Then a close encounter with a UFO and the actions of an assassin (Hideo Ko) turned hijacker
cause the jet to crash, stranding nine survivors and the lone gunman in unknown territory.
The resourceful co-pilot Sugisaka (Teruo Yoshida) asks kindly but curious bespectacled
psychiatrist Dr Momotake (Kazuo Kato) to help calm the shattered nerves of pretty stewardess
Kuzumi (Tomomi Sato) after her kidnap ordeal at the hands of the bad guy, who's been taken
over by the scout of an alien invasion fleet. Our heroes get endless aggro from the arrogant
senator Mano (Eizo Kitamura), and there's also a rifle-toting Vietnam War widow (played by
American blonde Kathy Horan) to contend with.

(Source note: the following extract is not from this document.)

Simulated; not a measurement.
{"formula": "TiSnO3", "space_group": "I4/m", "property": "point defect", "of": {"defect": "O vacancy", "site": ["O", "8h", 0.0541, 0.7581, 0]}, "method": {"name": "DD-RSH-CAM supercell at one k-point, with the atoms held where r²SCAN+rVV10 left them after a search in PBEsol, and corrected for its size", "program": "VASP 6.6.1, with our DFT code for the band gap and the permittivities, and pydefect 0.10.1 for the correction", "known_error": "Seven anion vacancies' levels were 0.2 eV from measured ones on average."}, "notes": ["VASP then ran DD-RSH-CAM on four of the defect's structures and on the perfect cell, with the atoms held. Those are the states that were stable in r²SCAN or might become so, and the hybrid hasn't tested any other charge. The valence-band top is the perfect cell's highest level, moved by r²SCAN's step from its k-point to the true top, and the gap of 2.8 eV is DD-RSH-CAM's by our DFT code. These values leave out spin–orbit coupling, which hardly changes the ground state's gap. DD-RSH-CAM's share of exact exchange falls from 100% at short range to 17% at long range, which is the inverse of the crystal's electronic permittivity, and is half way between at 0.4 Å. Where a band edge is made of d levels whose shell isn't full, DD-RSH-CAM's gap can be far too wide: by 1 to 3 eV in the monoxides from MnO to NiO (Liu et al., 2020, J. Phys.: Condens. Matter 32, 015502). In our tests it is 0.7 eV too wide in TiO₂, whose shell is empty, and in LiCoO₂, whose cobalt has no moment, it is 6.5 eV where HSE06 gives 4.2.", "The remaining notes are on the crystal's structure and ground state.", "The gap in r²SCAN+rVV10 is typically 20 to 30% too narrow, by our tests."], "caution": "Some of these results are doubtful; see the notes after them.", "structure": {"cell": {"a": 12.272, "c": 3.739}, "sites": [["Ti", "8h", 0.0366, 0.3563, 0], ["Sn", "8h", 0.3261, 0.3611, 0], ["O", "8h", 0.0541, 0.7581, 0], ["O", "8h", 0.1055, 0.5233, 0], ["O", "8h", 0.1697, 0.2898, 0]], "relaxed_in": "r²SCAN+rVV10", "starting_structure": "a guess, made by putting other elements into another crystal's structure, and relaxing or resizing it with learned potentials"}, "values": {"host_band_gap_eV": 2.76, "stable_charges": [2, 1, 0], "further_charges_may_be_stable": true, "transition_levels": [{"charges": "+2/+1", "above_valence_band_eV": 1.37, "below_conduction_band_eV": 1.39}, {"charges": "+1/0", "above_valence_band_eV": 2.75, "below_conduction_band_eV": 0.01}]}, "ground_state": {"method": "r²SCAN+rVV10", "program": "our DFT code", "energy_above_hull_meV_per_atom": 55, "magnetic_order": "none"}, "notes_on_the_results": {"notes": ["By its imaginary polar vibration the perfect crystal would distort at 0 K, and these numbers are for the undistorted form.", "Charges from +2 to 0 were calculated, in a supercell of 60 atoms whose images lie 10.3 Å apart. There, at one mean-value k-point, away from Γ, VASP relaxed seven defect structures with PBEsol, and then, with r²SCAN+rVV10, the best at each charge that the defect held. A relaxation stops, often at its first step in the second functional, once it is predicted to gain under 4 meV more in the first or 8 meV in the second, and that gain is counted. One that runs out of steps may have up to 50 meV left. The size correction (after Kumagai and Oba) uses a static permittivity taken as 28 to over 200 by axis. In our DFT code's perturbation theory with r²SCAN a polar vibration is imaginary, at 48i cm⁻¹, so the crystal has no static permittivity of its own, and that vibration is taken as real and very soft. Of three sites it is on the one that is lowest at a charge of +2, by 0.42 and 1.58 eV in PBEsol. Its other charges were started only there, and on another site its levels may differ.", "As the Fermi level rises through the gap, the defect's charge goes from +2 to +1, then 0. (+2/+1) lies 1.37 eV above the valence-band top and 1.39 eV below the conduction-band bottom. (+1/0) lies 2.75 eV above the valence-band top and 0.01 eV below the conduction-band bottom. No negative state was found to be stable in the gap.", "Counting from the valence-band top, the study from r²SCAN+rVV10's energies, in HSE06's gap of 2.2 eV, has (+2/+1) at 1.60 eV; (+1/0) at 1.81 eV. That puts (+2/+1) 0.56 eV and (+1/0) 0.34 eV below HSE06's conduction-band bottom.", "At a charge of +2, its nearest Ti (at first 1.79 Å away) moves about 0.35 Å outwards. At a charge of +1, with one unpaired electron and 92% of the atoms' spin on one Ti, its nearest Ti (at first 1.79 Å away) moves about 0.35 Å outwards. At a charge of 0, its nearest Ti (at first 1.79 Å away) moves about 0.1 Å outwards.", "At a charge of +1, DD-RSH-CAM leaves a force of 1.8 eV/Å, net of any in the perfect cell, on an atom, so that state might gain up to some tenths of an eV by relaxing.", "No run was made at a negative charge, since the search stops where PBEsol shows no level of the defect's own for more electrons, so such a state isn't ruled out.", "The remaining notes are on the crystal's structure and ground state.", "Another structure of this formula, one from the Materials Project in space group R-3, lies 28 meV per atom below the crystal."]}, "run_times": {"this_property": ["Our DFT code, r²SCAN DFPT permittivity and Born charges with their ground state (20 atoms, 81 k-points, further k-points of its own for the field's response): 31 s on 16 vCPUs (AMD EPYC).", "Our DFT code, RPA@r²SCAN dielectric matrix at one q-point with its ground state (20 atoms, 3 k-points, 1,174 empty bands, 150 eV screening cutoff): 21 s on 16 vCPUs (AMD EPYC).", "Our DFT code, DD-RSH-CAM single point (20 atoms, 81 k-points): 2.1 min on 16 vCPUs (Intel Xeon).", "Our DFT code, DD-RSH-CAM's screened stand-in single point with band energies (20 atoms, 81 k-points, bands at 3 k-points): 5.6 min on 16 vCPUs (Intel Xeon).", "Our DFT code, r²SCAN single point, 2 runs (20 atoms): 15 s (48 k-points) and 26 s (135 k-points) on 4 vCPUs (AMD EPYC).", "Our DFT code, r²SCAN single point with band energies (20 atoms, 48 k-points, bands at 36 k-points): 6 s on 16 vCPUs (AMD EPYC).", "Our DFT code, r²SCAN single point with band energies (20 atoms, 48 k-points, bands at 8 k-points): 11 s on 4 vCPUs (AMD EPYC).", "Our DFT code, HSE06 single point with band energies (20 atoms, 81 k-points, bands at 3 k-points): 2.7 min on 16 vCPUs (AMD EPYC).", "Our DFT code, r²SCAN single point with band energies (20 atoms, 81 k-points, bands at 4 k-points): 14 s on 4 vCPUs (AMD EPYC).", "Our DFT code, r²SCAN DFPT Γ-point phonons, permittivity and Born charges with their ground state (20 atoms, 81 k-points, further k-points of its own for the field's response): 72 s on 16 vCPUs (AMD EPYC).", "pydefect, finite-size charge corrections, 14 runs: 2 to 4 s each on 4 vCPUs, summing to 38 s.", "Its runs, timed or not, include those on the perfect crystal, and the semilocal search for the defect's structures."]}}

The following dramas involve a glowing flying saucer, deadly rock slides
on the quarry location, victims with forehead wounds used as an improbable entry and exit
points for animated blue slime, vampire attacks by possessed humans, and a bleak dénouement
in the manner of the climactic scenes of Don Siegel's
Invasion Of The Body
Snatchers (1956). The film's sincere but unsubtle antiwar message is hammered home
too much and too often to be effective. Other obvious influences on Goke (aka:
Kyuketsuki Gokemidoro) are Jack Arnold's cult treasure, It Came From Outer Space
(1953) and campy charmer The Blob (1958). Despite annoying performances from the whole
cast, some unfortunately dodgy special effects, and a hokey plot that confuses sci-fi and
supernatural clichés, this is quite irresistible pulp entertainment, with colourful
photography that any Roger Corman devotee will appreciate and plenty of unintentionally
hilarious one-liners.
DVD extras: biographies and filmographies or director and cast, a trailer,
plus artwork for 45 other DVD titles from this distributor.